Mediacentrism

My thoughts return to the PR blogosphere and its substantive commentary (or lack thereof) on political matters. I think I have found a serviceable, though imperfect, analogy to sum up my beef.

Brian Solis, who is generally acknowledged to be a leading writer in ‘big think’ PR pieces and an overall pretty sharp guy, writes a lot of stuff on the intersection of business, the ever-evolving digital age and how that affects organizations. I was not a huge fan of his writing early on but the more that I’ve read, the more it’s grown on me.

One of Brian’s pet points, and one that I’ve seen him make several times in writing, is that often people focus on digital media and social platforms as ends in and of themselves rather than a tactics that fit into a preexisting business model and organizational ethos. Now, if you made it past the embarrassing number of buzzwords in that last sentence, here’s what I’m getting at:

Brands and their marketers suffer from what I refer to as medium’alsim, a condition where inordinate value and weight is placed on the technology of any medium rather than amplifying platform strengths and ideas to deliver desired and beneficial experiences and outcomes.  Said another way, businesses are developing for the sake of development and establishing supporting presences without regard for how someone feels, thinks, or acts as a result. In doing so, “engagement” programs are calculated, brought to life in the form of an editorial calendar that, by its very nature, isn’t not designed to really engage people at all.

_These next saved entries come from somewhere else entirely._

Computed values

We ran r2SCAN on Cd4PbTe5 (R3m) and found that its theoretical lowest direct bandgap is 1.292 eV.
We ran PBEsol on L12 VPd3 (+2.25% strain along [111], no Poisson relaxation) (remark: not the ground state) and found that its magnetization M is 0.3 μB/atom.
Computed values

r²SCAN with HSE06 band edges run on O6 Pd1 Sr3 Zn1 (R-3c, No. 167), vacant Pd site (VPd) (remark: further charges may be stable) finished: transition level above valence band (+1/0) = 1.13 eV, transition level below conduction band (+1/0) = 2.70 eV, transition level above valence band (0/-2) = 1.42 eV, transition level below conduction band (0/-2) = 2.40 eV, transition level above valence band (-2/-4) = 1.73 eV, transition level below conduction band (-2/-4) = 2.10 eV
r²SCAN run on rutile stannic oxide, vacancy–Ta defect pair (VSn–TaSn) (remark: the host may rearrange around Ta_Sn–v_Sn(0); Ta_Sn–v_Sn can rearrange into a lower defect) finished: transition level above valence band (0/-2) = 0.92 eV
r²SCAN+rVV10 with HSE06 band edges run on K2AgSb (Cmcm), C on Sb's site finished: transition level above valence band (+1/0) = 0.48 eV, transition level below conduction band (+1/0) = 1.22 eV, transition level above valence band (0/-1) = 1.36 eV, transition level below conduction band (0/-1) = 0.34 eV
PBE0 run on β-silicon nitride, vacancy–C defect pair (VN–CN) (remark: C_N–v_N(-4) may not be converged; at or just beyond a band edge in HSE06) finished: transition level above valence band (-3/-4) = 6.30 eV, transition level below conduction band (-3/-4) = 0.24 eV
HSE run on calcite-type indium orthoborate, vacant O site (VO) finished: transition level above valence band (+2/0) = 2.86 eV, transition level below conduction band (+2/0) = 1.85 eV
HSE run on Ag2 Ga1 S4 Y1 (P1, No. 1), F on the S site (FS), Wyckoff position 1a (0.88, 0.36, 0.27) finished: transition level above valence band (+1/-1) = 1.39 eV, transition level below conduction band (+1/-1) = 0.37 eV
r²SCAN with HSE06 band edges run on barium indium gallium fluoride (BaInGaF₆) (P3m1), Er-on-In substitution (remark: further charges may be stable; 4f levels left out) finished: transition level above valence band (+2/0) = 2.46 eV, transition level below conduction band (+2/0) = 2.35 eV
HSE run on kyanite-type Al₂GeO₅ (P-1, No. 2), interstitial O (Oᵢ) finished: transition level above valence band (+2/+1) = 0.36 eV, transition level below conduction band (+2/+1) = 5.68 eV, transition level above valence band (+1/0) = 1.30 eV, transition level below conduction band (+1/0) = 4.73 eV, transition level above valence band (0/-2) = 3.71 eV, transition level below conduction band (0/-2) = 2.32 eV
DD-RSH-CAM run on Cd3 S1 Se2 (Cc, No. 9), vacant Se site (VSe), Wyckoff position 4a (0.38, 0.08, 0.13) finished: transition level above valence band (+2/0) = 1.56 eV, transition level below conduction band (+2/0) = 0.64 eV
HSE run on cadmium(II) oxide (Fm-3m, No. 225), Cl on the O site (ClO) finished: transition level above valence band (+1/0) = 0.90 eV, transition level below conduction band (+1/0) = 0.00 eV
r²SCAN with HSE06 band edges run on LaNbO4 (I41/a), Ti on Nb's site (remark: further charges may be stable) finished: transition level above valence band (+2/+1) = 0.73 eV, transition level below conduction band (+2/+1) = 5.05 eV
r²SCAN+rVV10 with HSE06 band edges run on platinum(IV) sulfide (R-3m, No. 166), N on the S site (NS) finished: transition level above valence band (0/-1) = 1.38 eV, transition level below conduction band (0/-1) = 0.38 eV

Computed values

Compound & Symmetry & Case & Method & Result \\
\hline
InAu₂Sb & R-3m, #166 & - & HSEsol & lowest optical phonon at the zone centre (negative if imaginary) 79.67 cm⁻¹ \\
Sc2InN3 & I4/mmm & +2.25% biaxial strain in the (001) plane & HSE & calculated band gap 1.67 eV \\
HfZr₂AlC₄ & Pmmm, #47 & - & r²SCAN & energy of formation -0.58 eV/atom \\
Cs2KZrOF5 & I4mm & - & HSE & energy of formation -3.25 eV/atom \\
HfO (hafnium monoxide) & P-62m, #189 & - & BLYP & density of states within about 0.2 eV of the Fermi level 0.031 states/eV per atom \\
Sr₂CdO₃ & Immm, #71 & - & GGA-PBEsol & static permittivity 35.3 \\
In₂AlAs₃ & Cm, #8 & - & GGA-PBEsol & energy of formation -0.05 eV/atom \\
Rh₂AgGe & P4/mmm, #123 & - & r²SCAN+rVV10 & volume 14.4 Å³/atom \\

Calculated properties

With GGA-PBE, we obtain for Cu6AsPS8 in Pm an enthalpy of mixing ΔH_mix from the Pmn21 end members Cu3PS4 and Cu3AsS4 of 2.101 meV/atom.

Calculations on a (100)-oriented surface of BiVO4 in P4/nbm (8.4 Å film) with r²SCAN+rVV10 yield a surface energy γ of 0.5 J/m2.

Crystal, Space group, Case, Functional, Result
Na2TeF6, "P-31c, trigonal", -, PET-MAD-S 1.6+D3(BJ) (machine-learned potential), bulk modulus 33 GPa
stannite-type copper manganese tin sulfide, -, -, PBEsol, volume 19.6 Å³/atom
La6In2C, Fm-3m, at 1.5 GPa, optPBE-vdW, density of states within about 0.2 eV of the Fermi level 1.049 states/eV per atom
VWRh10, "Imm2, orthorhombic", -, SevenNet-0 (machine-learned potential), bulk modulus 255 GPa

Ge2Sb2Se5 (space group Cm), +1.6% biaxial (010) strain at constant perpendicular cell length by r²SCAN => energy relative to the unstrained cell 2.623 meV/atom, mean in-plane stress, positive in tension 0.990 GPa
ordered Hf0.25Zr0.75C (space group Pm-3m), -1.2% (110) biaxial strain by GGA-PBE => density of states within about 0.2 eV of the Fermi level 0.141 states/eV per atom
cubic Laves phase ZrZn2, pressurized to 7.5 GPa by GGA-PBE => calculated band gap 0.00 eV; vs expt.: ZrZn2 (Fd-3m) at ambient pressure: band gap 0 eV (a metal, no gap)
CoAgAlAs (space group Pm) by GGA-PBE => density of states within about 0.2 eV of the Fermi level 0.581 states/eV per atom
WSiC2 (space group P6_3mc), +3% (0001) biaxial strain by GGA-PBE => lattice constant a 3.199 Å, lattice constant c 11.09 Å, density 7.972 g/cm³, mean distance to the nearest neighbour 1.970 Å, shortest distance from W to its first shell of neighbours 2.059 Å, longest distance from W to its first shell of neighbours 2.119 Å
rutile (titania), -2.4% [001] uniaxial strain, lateral dimensions fixed by GW (G₀W₀@PBE) => calculated smallest direct gap 3.203 eV; vs expt.: unstrained TiO2 (rutile, P42/mnm): smallest direct gap 3.2 eV
hafnium mononitride (space group P6_3/mmc) by GGA-PBEsol (remark: doubtful) => mean Fermi velocity 5.330 10⁵ m/s
Ga3Al2InN3P3 (space group P31m) by GGA-PBE => lowest optical phonon at the zone centre (negative if imaginary) 87.45 cm⁻¹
Calculated properties

PBEsol run on marcasite-type FeSe2, (010) surface plane, t_film = 14.5 Å (remark: doubtful) finished: conduction band minimum below the vacuum level = 4.95 eV
optB86b-vdW run on BiSbTe3 (R3m), sheet, 1-layer slab finished: conduction band minimum below the vacuum level = 4.42 eV
LAK run on Ge, (001) surface plane, H-passivated thin film, t = 17.3 Å finished: conduction band minimum below the vacuum level = 3.63 eV
r2SCAN+D3(BJ) run on In2GaP3 (I-4m2), (100) surface plane, t_film = 8.1 Å finished: conduction band minimum below the vacuum level = 3.99 eV
vdW-DF-C09 run on SnSSe (Cm), sheet, 1-layer slab (remark: doubtful) finished: conduction band minimum below the vacuum level = 5.36 eV
PBE+D3 run on BeSnP2, (110) film, about 10 Å thick, orientation given in the ordered crystal's axes, with antimony in place of the outermost phosphorus finished: conduction band minimum below the vacuum level = 4.11 eV
HSE06@PBE run on K2PtS2 (Immm), (010) surface plane, t_film = 13.7 Å finished: conduction band minimum below the vacuum level = 3.06 eV
revTPSS run on 2H-WSSe, sheet, 2 layers thick (remark: doubtful) finished: conduction band minimum below the vacuum level = 3.36 eV
HSE06@PBE run on hexagonal GeO2, (0001) surface plane, t_film = 7.5 Å finished: conduction band minimum below the vacuum level = 4.77 eV
PBEsol run on HfSiC2 (R3m), (11-20) surface plane, t_film = 5.0 Å finished: conduction band minimum below the vacuum level = 3.64 eV
HSE06 run on YScInN3 (Imm2), (010) surface plane, t_film = 9.4 Å finished: conduction band minimum below the vacuum level = 2.02 eV
PBE+D3(BJ) run on HfZrSnSe6 (Cm), sheet, 2 layers thick finished: conduction band minimum below the vacuum level = 5.39 eV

SevenNet-l3i5+D3(BJ) (machine-learned potential) gives C6N4 [P21/c, No. 14] (+0.8% biaxial strain in the (010) plane) an energy relative to the unstrained cell of 0.109 meV/atom and a mean in-plane stress, positive in tension of 0.141 GPa.
PET-OMAD-S (machine-learned potential) predicts that Pt2Li [Fd-3m, No. 227] has an energy of formation of -0.4 eV per atom.
DFT-r2SCAN gives LaTlSeTe [R3m, No. 160] an energy of formation of -1.5 eV per atom.
DFT-r2SCAN predicts that LiSbSe2 [R-3m, No. 166] (on the lattice of InSbSe2) has a calculated band gap of 0.9 eV.
HSE06+D3 predicts that H2AlCl5 [P1, No. 1] has a mean electron mass of 0.50 electron masses.
DFT-r2SCAN predicts that PbNiC2O6 [R-3m, No. 166] (at 5 GPa) has a volume of 11 Å³ per atom.
DFT-r2SCAN gives Ba2OTe [P4/nmm] (-3% biaxial strain in the (001) plane) a volume of 31 Å³ per atom. In experiments on unstrained Ba2OTe (P4/nmm), the volume is 31.49 Å³/atom (200 K, diffraction).
DFT-PBEsol predicts that TiNbW2Al12 [Pmmm, No. 47] (+1.5% uniaxial strain along [100], other dimensions held) has a density of states within about 0.4 eV of the Fermi level of 0.357 states/eV per atom, an energy relative to the unstrained cell of 2.382 meV/atom and a uniaxial stress, positive in tension of 3.283 GPa.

Simulation summary

LaB4C2 (P4/mmm) was studied in DFT-LDA, where its a-axis lattice constant equals 4.145 Å and its c-axis length equals 3.712 Å.
A neutral La interstitial in hexagonal La2O3 (P-3m1) (30-atom cell) was studied in HSE06 hybrid DFT, where its calculated largest energy gap near the Fermi level equals 4.142 eV and its calculated energy separation between the highest filled and lowest empty states equals 0.000 eV. Experiment gives undoped La2O3 (P-3m1) a band gap of 6.0 eV (approximate).
Within PET-OMat-S (machine-learned potential), a neutral Al vacancy in ordered AlAs$_{0.25}$P$_{0.75}$ (#215) (relative to the pure elements, supercell of 32 atoms) is found to have an E$_{form}$ of 4.9 eV.
A sheet of ScSbSeTe2 was studied in rSCAN (remark: doubtful), where its electron affinity χ equals 5.1 eV.
Within DFT-LDA, a two-dimensional structure of FeCl$_2$ (#166) (number of layers: 4) is found to have a DOS within ~0.2 eV of E$_F$ of 0.805 states/eV per atom, a spin polarisation in the vicinity of the Fermi level of -100 % and a maximum site-projected spin moment of 3.607 μB.
Y$_3$AlO$_6$ (#36) was studied in r2SCAN meta-GGA, where its volume per atom equals 13 Å³/atom.
GaAlNP (#156) was studied in r²SCAN+D3(BJ), where its calculated bandgap energy equals 0.0 eV.
Ge$_3$C (#156) was studied in PET-MAD-S 1.6 (machine-learned potential), where its volume per atom equals 17 Å³/atom.
Within GGA-PBEsol, Ge9Si (R3m) is found to have a calculated largest energy gap near the Fermi level of 0.294 eV and a calculated energy separation between the highest filled and lowest empty states of 0.294 eV.
The (100) surface of MnP-type PtGe (Pnma) (11.7 Å film) was studied in GGA-PBE, where its surface energy γ equals 1.3 J m⁻².
The (110) facet of TiNiSi (#216) (5.9 Å thick) was studied in r2SCAN meta-GGA, where its workfunction equals 4.2 eV.
Within PET-OMat-S (machine-learned potential), InGaSb2 (Cm) is found to have a ΔH$_f$ of 0.0 eV atom⁻¹.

Emphasis mine. I misremembered the term he cam up with, which caused me to waste a good ten minutes on Google searching for a combination of ‘Brian Solis’ and ‘mediacentrism’, failing at that, cursing at Google and then even considering using Bing. But no matter. My moniker is ‘mediacentrism.’ It’s the exact same idea and, I have now realized, it’s one of my chief complaints about how PR types write about politics online, if they do write about it at all.

So often, political posts are focused on the delivery mechanism. Here’s a post from Dan Zarrella about how the leading GOP contenders’ Twitter stats. Here’s a David Meerman Scott post about how Obama’s video is a great example of content marketing. Here’s an InkHouse post about the optics early on in the primary process. Etc, etc.

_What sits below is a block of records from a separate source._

{"formula": "tetragonal Fe-Co-Ga compound FeCo4Ga3(110) surface", "sg": "P4/mmm", "case": "slab: large", "xc": "learned potential, on a structure that it relaxed and DFT didn't", "MLIP adsorption energy of N (MLIP-relaxed structure, no DFT relaxation) [eV]": -0.63, "MLIP adsorption energy of O (MLIP-relaxed structure, no DFT relaxation) [eV]": -0.19, "adsorption energy of N relative to that of O from a machine-learned potential, on a structure relaxed with that potential rather than DFT [eV]": -0.442}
DFT results

| formula | space group | theory | formation energy [eV atom⁻¹] |
|---|---|---|---|
| Zr₄SnS₈ | #166 | r²SCAN | -1.59 |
First-principles data

Si(111) slab with a single H atom adsorbed on every top-layer atom, gain peak (mostly the Si-H stretch of SiH bonded to three Si; the lower in wavenumber of 2 such) in the infrared difference spectrum (after less before, reacting groups only, field normal to the surface, 20 cm-1 line width) of the step Si-H* + Hf(NEtMe)4 → Si-Hf(NEtMe)3* + HNEtMe, lateral cell size 1.2 nm²; r²SCAN+rVV10 (remark: the product may have lower forms); harmonic wavenumber 2118 cm-1
(101)-oriented alpha-cristobalite SiO2 with 4.9 Q3 Si-OH surface sites per nm², band of the wag of NH2 bonded to Hf (mixed with the Hf-N stretch of NH2 bonded to Hf; one mode per cell) at the reacting site after the step O-HfCl3* + NH3 → O-HfCl2(NH2)* + HCl (earlier: HfCl4 binds at O-H and loses Cl as HCl), lateral cell size 1.6 nm²; r²SCAN+rVV10 (remark: such values missed their lab check in r2SCAN+rVV10; the product may have lower forms; less sure, as it couples to atoms that were held); harmonic wavenumber 528 cm-1; harmonic wavenumber with D in place of H 412 cm-1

DFT results

With HSE06, we obtain for an interstitial O2 molecule in amorphous InGaZnO4 (at a site beside a void where it rests at charge 0 as a triplet O2 molecule, with O bonded to no metal, and O bonded to Zn at 2.25 Å, Fermi level at the conduction band minimum, against O2 gas) (remark: a learned potential made the glass; not checked against measurements, and a related check on crystals missed; without dispersion; one site in one model) a ΔE$_f$ (charge 0) of 1.62 eV, a ΔE$_f$ (charge -1) of 0.80 eV and a ΔE$_f$ (charge -2) of 0.38 eV.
Simulation summary

- GdVO3 (gadolinium vanadium oxide) (space group No. 62): r²SCAN density 7.40 g/cm³, energy above competing phases -65 meV/atom, cohesive energy 6.69 eV/atom; vs observed: density = 7.41 g/cm³ (perovskite, from unit-cell volume)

Computed values

Crystal  Theory  Remark  Result
AgAlTe2 (101) (I-42d) on a GeSb2Te4 (0001) (R-3m) substrate  r²SCAN+rVV10  -  work of separation 0.22 J/m²; shortest distance across 2.91 Å; interface dipole 0.26 eV
ZrTe (10-11) (P-6m2) on a HfO2 (100) (P42/nmc) substrate  r²SCAN+rVV10  this method failed a lab check: work of separation  work of separation 1.90 J/m²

Again, I stress, there’s nothing ‘wrong’ with these posts. They can be interesting. I’m aware that it’s not the job of PR folks to analyze policy. I’m aware that much of their professional work does concern image-managing, so this emphasis makes enough sense. But, nevertheless, I think there’s a lost opportunity to look at the way information is disseminated and rejected received. Plus, let’s not kid ourselves: Jeff Zeleny and Ashley Parker spend almost all of their time writing about trivial, optical stuff. PR people could look elsewhere. And yes, because I am ever the thoughtful and substantive blogger, I’ll give you an example.

Greg Sargent had an interesting post a few days ago. An NYT/CBS poll asked about tax fairness in the context of growth, to steal Greg’s wording, and here’s what happened:

Which do you think is the best way to promote economic growth in the U.S.? 1.Lower taxes on individuals and businesses, and pay for those tax cuts by spending on some government services and programs, or 2. Spend more on education and the nation’s infrastructure, and raise taxes on wealthy individuals and businesses to pay for that spending.

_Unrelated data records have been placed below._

DFT results

Compound; Symmetry; Case; Theory; Remark; Specific surface energy [J/m^2]
orthorhombic Ge4Ni7; Imm2, no. 44; (010) facet, non-spin-polarized; DFT (r2SCAN); -; 1.58
hexagonal titanium monoselenide; P-6m2, no. 187; (11-20) facet; DFT (r2SCAN); -; 1.27
ScFe2Si2; I4/mmm; (001) surface; DFT (r2SCAN); -; 2.00
TiMnPt2; P4/mmm; (101) surface; DFT (r2SCAN); -; 2.07
triclinic Al2CaN6Si2Sr; P1, no. 1; (011) facet; DFT (r2SCAN); -; 1.78
cubic double perovskite Ba2O6OsSc; -; (110) facet; DFT (r2SCAN); -; 1.53
Sc2IrIn8; P4/mmm; (001) surface; DFT (r2SCAN); -; 0.82
ThFe4Co; P-6m2; (10-11) surface; DFT (r2SCAN); -; 2.06
orthorhombic Ba3MgO4; Amm2, no. 38; (211) facet; DFT (r2SCAN); perhaps lowered by a distortion; 0.38
tetragonal Ga4ScV2; I4/mmm, no. 139; (101) facet; DFT (r2SCAN); -; 1.52
orthorhombic AgCaSb; Pnma, no. 62; (100) facet; r²SCAN+rVV10; -; 0.90
orthorhombic AsPZn; I2_12_12_1, no. 24; (011) facet; DFT (r2SCAN); -; 0.76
With r²SCAN+rVV10, we obtain for scandium-doped wurtzite GaN (25% of cation sites) ((0001) film at 0% biaxial strain, one quasi-random Ga36Sc12N48 cell) (remark: not checked against measurements) a cell parameter a of 3.267 Å and a cell length c of 5.192 Å.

GGA-PBEsol run on bcc metallic lead finished: mean atomic volume = 30 Å³/atom; vs experiment: Pb (Fm-3m): volume 30.33 Å³/atom (diffraction)
PBEsol+DMFT run on NiS (nickel monosulfide) (Fm-3m) finished: max. long-lived d moment (PM state) = 0.195 μB, maximum equal-time d-shell moment = 1.087 μB, m*/m_band = 1.536
HSE06 run on Sr-Ti-Ir compound SrTi2Ir3 (P4/mmm), on the lattice of LaTi2Ir3 (remark: without LO-TO splitting) finished: top zone-centre optical mode = 358 cm-1
vdW-DF2 run on potassium beryllium phosphide (KBeP) (P-6m2) finished: second-order elastic constant C13 = 8.08 GPa, second-order elastic constant C33 = 76.51 GPa, second-order elastic constant C44 = 19.21 GPa, νH = 0.199, isotropic aggregate VP = 6.644 km/s, polycrystalline shear wave velocity = 4.073 km/s
HSE06 run on Zr2SSeTe2 (Imm2) finished: E_form = -1.1 eV atom⁻¹
r²SCAN run on LaCu3 (R-3m) finished: ρab (phonon-limited, 300 K) = 24.80 μΩ-cm, phonon-induced electrical resistivity in the c direction at room temperature = 67.34 μΩ-cm, λe-ph = 0.559, electron mean free path at room temperature = 4.181 nm
GGA-PBEsol run on sodium gallium arsenide (NaGaAs) (C2/m), -3% biaxial strain in the (001) plane, other dimensions held finished: ΔE vs. the undeformed cell = 13.23 meV/atom, average in-plane stress (tensile positive) = -3.302 GPa
AM05 run on Ni-Cu-Sn compound NiCuSn4 (P4/mmm), +2.4% shear strain between [110] and [001] finished: D(E) averaged from about 0.2 eV below to about 0.2 eV above EF = 0.365 states/eV per atom, ΔE vs. the undeformed cell = 1.029 meV/atom, shear stress component = 0.631 GPa
SevenNet-0 (machine-learned potential) run on sodium lithium palladium fluoride (NaLiPdF6) (P312) finished: second-order elastic constant C44 = 15.40 GPa, νH = 0.298, isotropic aggregate VP = 3.857 km/s, polycrystalline shear wave velocity = 2.067 km/s, elastic Debye temperature θD = 290.9 K
mBEEF run on CaMgSbI (R-3m) finished: calculated smallest direct gap = 2.582 eV
SCAN+rVV10 run on TaIrGe (F-43m), -1% biaxial strain in the (110) plane finished: mean atomic volume = 17 Å³/atom
r²SCAN run on La-Ta-Nb-Ir compound La2TaNb3Ir4 (C222) (remark: without LO-TO splitting) finished: top zone-centre optical mode = 273 cm-1
GGA-PBEsol run on lanthanum thallium selenide (LaTlSe2) (R-3m) finished: softest optical mode frequency at q = 0 (negative if unstable) = 43.99 cm-1
r²SCAN run on Mg2AgAlSe4 (I-42m) finished: E_form = -1.1 eV atom⁻¹
r2SCAN+SOC run on MnAl (manganese aluminum) (Pm-3m), -0.8% biaxial strain in the (110) plane finished: D(E) averaged from about 0.2 eV below to about 0.2 eV above EF = 0.526 states/eV per atom, highest spin magnetic moment among all atomic sites = 3.331 μB, magnitude of the largest atomic orbital magnetic moment = 0.012 μB; vs experiment: unstrained MnAl (τ, P4/mmm): ordered moment 1.94 μB (for Mn)
GGA-PBEsol run on B19 TiPt (Pmma), +1.5% uniaxial strain along [001] finished: calculated energy band gap = 0.0 eV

- orthorhombic ZnCa2O3 in Immm: HSE06@PBE calculated min. direct gap 4.368 eV
- LaPtGe in I41md: TPSS (remark: doubtful: it includes the strain energy of another functional's geometry) formation energy -1.07 eV/atom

Lower taxes, cut spending: 37

Spend more, raise taxes: 56

And here are a few more figures:

The poll also finds that 67 percent say the government should do more to help improve the situation of middle class Americans; 52 percent say government shold [sic] do more to improve the housing market; 57 percent think the wealthy pay less than their fair share in taxes; and that 51 percent think capital gains should be taxed as ordinary income. People say they dislike government in the abstract, but when the talk turns to specifics, suddenly active government doesn’t look so bad.

Emphasis all his. And wow. Sounds like good news for the Preznit, eh? Except there’s also this:

But a whopping 55 percent are confident in Romney’s ability to make the right decisions about the economy. If Romney clears the basic competence threshold with voters, as seems likely, it could be trouble for Obama.

Waitwaitwait. The public supports, by twenty points, raising taxes on the wealthy and spending more (Obama’s plan) as opposed to cutting spending and lowering taxes (Romney’s plan). 67% say the government should do more to help middle class families, which Romney’s economic plan will not do (see previous link). 52% say government should do more to improve the housing market, an area in which Obama has been quite poor but it stands to reason that Romney would be worse. And 51% think that capital gains should be treated as income, a change which the Buffet rule would mostly accomplish. Romney, if you haven’t been up on it, does not support the Buffet rule.

So: the general public opposes Romney’s general economic plan by 20%. On each discrete issue, the public is more aligned with Obama’s policies than those of Romney. And… wait for it… 55% of Americans claim to be confident about Romney’s ability to make the right decisions about the economy. Now, that’s interesting.